After graduation, he began a career in finance, as a quantitative analyst in investment firms Millennium Management and Brahman Capital Management.

Then, seeing that artificial intelligence was “one of several technologies which will change the future”, he made a career switch to tech. “I wanted to get hands-on experience building products and sort of understand what AI can do.”

On Thursday (Apr 17), Tiong was officially introduced as part of the WP’s team for Aljunied GRC, where he has been walking the ground in the Serangoon division vacated by former MP Leon Perera.

“A lot of people understand that the party had to do what it had to do,” said Tiong, referring to Perera’s resignation after his affair with fellow member Nicole Seah was made public.

“I think the reception has been positive. (The residents) don’t feel like they have been neglected. So if selected for this area by the party, I hope (the residents) will continue to give us their fullest support.”

In the 2020 election, the WP’s Aljunied GRC team – led by Singh, with party chair Lim, Faisal Manap, Giam and Perera – won 59.95 per cent of the votes, improving on the party’s victories there in GE 2011 and GE 2015.

This year, the WP faces a People’s Action Party (PAP) team comprising newcomers Jagathishwaran Rajo, Daniel Liu, Adrian Ang and Faisal Abdul Aziz, as well as Chan Hui Yuh, who ran there in GE 2020 too.

Fresh ideas

Offering fresh ideas to tackle some of Singapore’s challenges is Tiong’s chief motivation in entering politics.

“When I look at some of the problems of our society – whether economically related, or in terms of social safety nets, or family formation… I think our society can be much better if we made a different set of policy choices.”

He suggested reforms in the areas of research and development, startup funding and enterprise development.

In research and development, Singapore should set “national missions”, said Tiong.
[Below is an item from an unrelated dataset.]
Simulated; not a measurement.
{"formula": "K4Ge(P2S6)2", "space_group": "C2/c", "property": "surface energy and band edges", "of": {"face": "(1 1 0)", "termination": "S, with K at 0.34 Å and 2 S at 1.09 Å beneath it as cut"}, "method": {"name": "r²SCAN+rVV10 on a slab, with HSE06 for the band edges that are marked so", "program": "dft", "known_error": "In our tests on ten faces, ionisation energies were on average 0.4 eV off in HSE06 and 0.8 in r²SCAN, and up to 1.1 and 1.7 too low (MgO), and seven faces' affinities 0.3 and 0.4 eV off on average, and up to 0.9 and 1.2; the surface energy is untested."}, "notes": ["The cut isn't flat, but goes round some atoms.", "The cut breaks 12.2 K–S (3.17 to 3.90 Å) bonds per nm², for the two new faces together.", "The slab is bare and stoichiometric. A learned potential (PET-OMat) chose its cut and starting positions, from which r²SCAN+rVV10 relaxed it, with its middle held. A reconstruction may have been missed.", "The remaining notes are on the crystal's structure and ground state.", "The gap in r²SCAN+rVV10 is typically 20 to 30% too narrow, by our tests."], "values": {"surface_energy_J_per_m2": 0.18, "ionisation_energy_eV": 5.56, "electron_affinity_eV": 3.12, "ionisation_energy_hse06_eV": 5.98, "electron_affinity_hse06_eV": 2.81, "gap_at_face_eV": 2.44, "tensile_surface_stress_averaged_over_directions_N_per_m": 0.1, "outer_atoms_move_out_from_slab_middle_A": {"S": -0.1}}, "structure": {"cell": {"a": 11.992, "b": 7.764, "c": 23.176, "beta": 99.81}, "sites": [["K", "8f", 0.0972, 0.0883, 0.1857], ["K", "8f", 0.1845, 0.4766, 0.545], ["Ge", "4e", 0, 0.541, 0.25], ["P", "8f", 0.0963, 0.2844, 0.8748], ["P", "8f", 0.1494, 0.437, 0.3839], ["S", "8f", 0.0409, 0.2999, 0.4199], ["S", "8f", 0.0678, 0.323, 0.6789], ["S", "8f", 0.0789, 0.2067, 0.9532], ["S", "8f", 0.1444, 0.3748, 0.2918], ["S", "8f", 0.1915, 0.1484, 0.8289], ["S", "8f", 0.1906, 0.0686, 0.5777]], "relaxed_in": "r²SCAN+rVV10", "starting_structure": "a measured one from the Crystallography Open Database", "slab": {"atoms": 126, "thickness_A": 19.5, "surface_cell": {"a": 7.14, "b": 23.26, "gamma": 99.5}}}, "ground_state": {"method": "r²SCAN+rVV10", "program": "dft", "energy_above_hull_meV_per_atom": 0, "magnetic_order": "none"}, "run_times": {"this_property": ["The learned potential PET-OMat, first guess at the structure, which DFT may not use (42 atoms): 15 s on 4 vCPUs (AMD EPYC).", "The learned potential PET-OMat, screening and relaxations of candidate slabs, 4 runs: from 2.1 min (at most 128 atoms, 1 face) to 14 min (at most 128 atoms, 13 faces) on 16 vCPUs (AMD EPYC), summing to 28 min.", "r²SCAN+rVV10 relaxation in a fixed cell, 6 runs (cell with vacuum): from 42 s (42 atoms, 9 k-points, 7 steps) to 1.9 min (126 atoms, 3 k-points, 7 steps) on 16 vCPUs (AMD EPYC), summing to 7.0 min.", "r²SCAN+rVV10 single point, 12 runs: from 9 s (42 atoms, 12 k-points) to 55 s (126 atoms, 3 k-points, cell with vacuum) on 16 vCPUs (AMD EPYC), summing to 4.9 min.", "r²SCAN+rVV10 single point with band energies, 5 runs: from 11 s (42 atoms, 9 k-points, bands at 1 k-point) to 2.2 min (126 atoms, 3 k-points, bands at 11 k-points, cell with vacuum) on 16 vCPUs (AMD EPYC), summing to 5.7 min.", "HSE06 single point with band energies (42 atoms, 9 k-points, bands at 2 k-points): 40 s on 32 vCPUs (AMD EPYC).", "HSE06 single point, 3 runs (cell with vacuum): from 53 s (42 atoms, 4 k-points) to 3.2 min (84 atoms, 2 k-points) on 16 vCPUs (AMD EPYC), summing to 6.5 min.", "Together these used 14 vCPU-hours.", "These runs were for 3 cuts of its faces together."]}}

He noted that despite billions invested over the years, Singapore has not created deep tech companies, nor have its startups gone for initial public offerings (IPOs).

He compared this state of affairs to that in Denmark – also a small country – which has produced Novo Nordisk, the company behind groundbreaking diabetes drug Ozempic.

One issue, he said, is the “instant monetary mentality” of Singapore’s research ecosystem, where priorities change with the trends.

“Suddenly, AI is hot, so we’ll hop onto AI. Suddenly biotech is hot, so we’ll hop on bio. Then quantum is hot, so we’ll hop on quantum.”

He feels that scientists should instead be given more authority to determine their research directions. “We need to give a lot more leeway to scientists to lead these things, because a lot of this innovation comes from the bottom up.”

Speaking up

For Singapore’s startups, he called for more risk capital. “A lot of startups here are entering the ‘Valley of Death’, and they’re not coming out – the Valley of Death being Series A to Series B.”

Given Singapore’s growing status as a wealth management hub, more can be done to get single-family offices and high-net-worth individuals to put funds into risk capital for local startups, he argued.

Tiong called for more centralised efforts to identify promising, competitive and technology-forward companies, and help them get through the “substantial growth stages” and develop them to eventually make it to IPO.

“It’s not enough for us to have a number of small-sized startups,” he said. “It requires making hard choices about which startups die or survive, in order that some may survive and thrive.”

Separately, as a father of a four-year-old and a newborn – Tiong wants to advocate for young families, from housing affordability to education stress.

He also wants to speak up for Singaporeans who cannot get long-term visit passes or permanent residency for their foreign spouses, calling for more transparency on why such applications are rejected.

Many such families are low-income, but do not get government support due to the spouse’s foreign status, he said.

With GE2025 happening soon after the US tariffs raised global recession fears, pundits have wondered if this will cause a “flight to safety” among voters.

To this, Tiong said: “It cannot be that in flying to safety, we are flying back to the same old answers.”

Fresh thinking is needed for the challenges ahead, he added. “It’s only through diversity of thought that we are going to get the good answers we need.”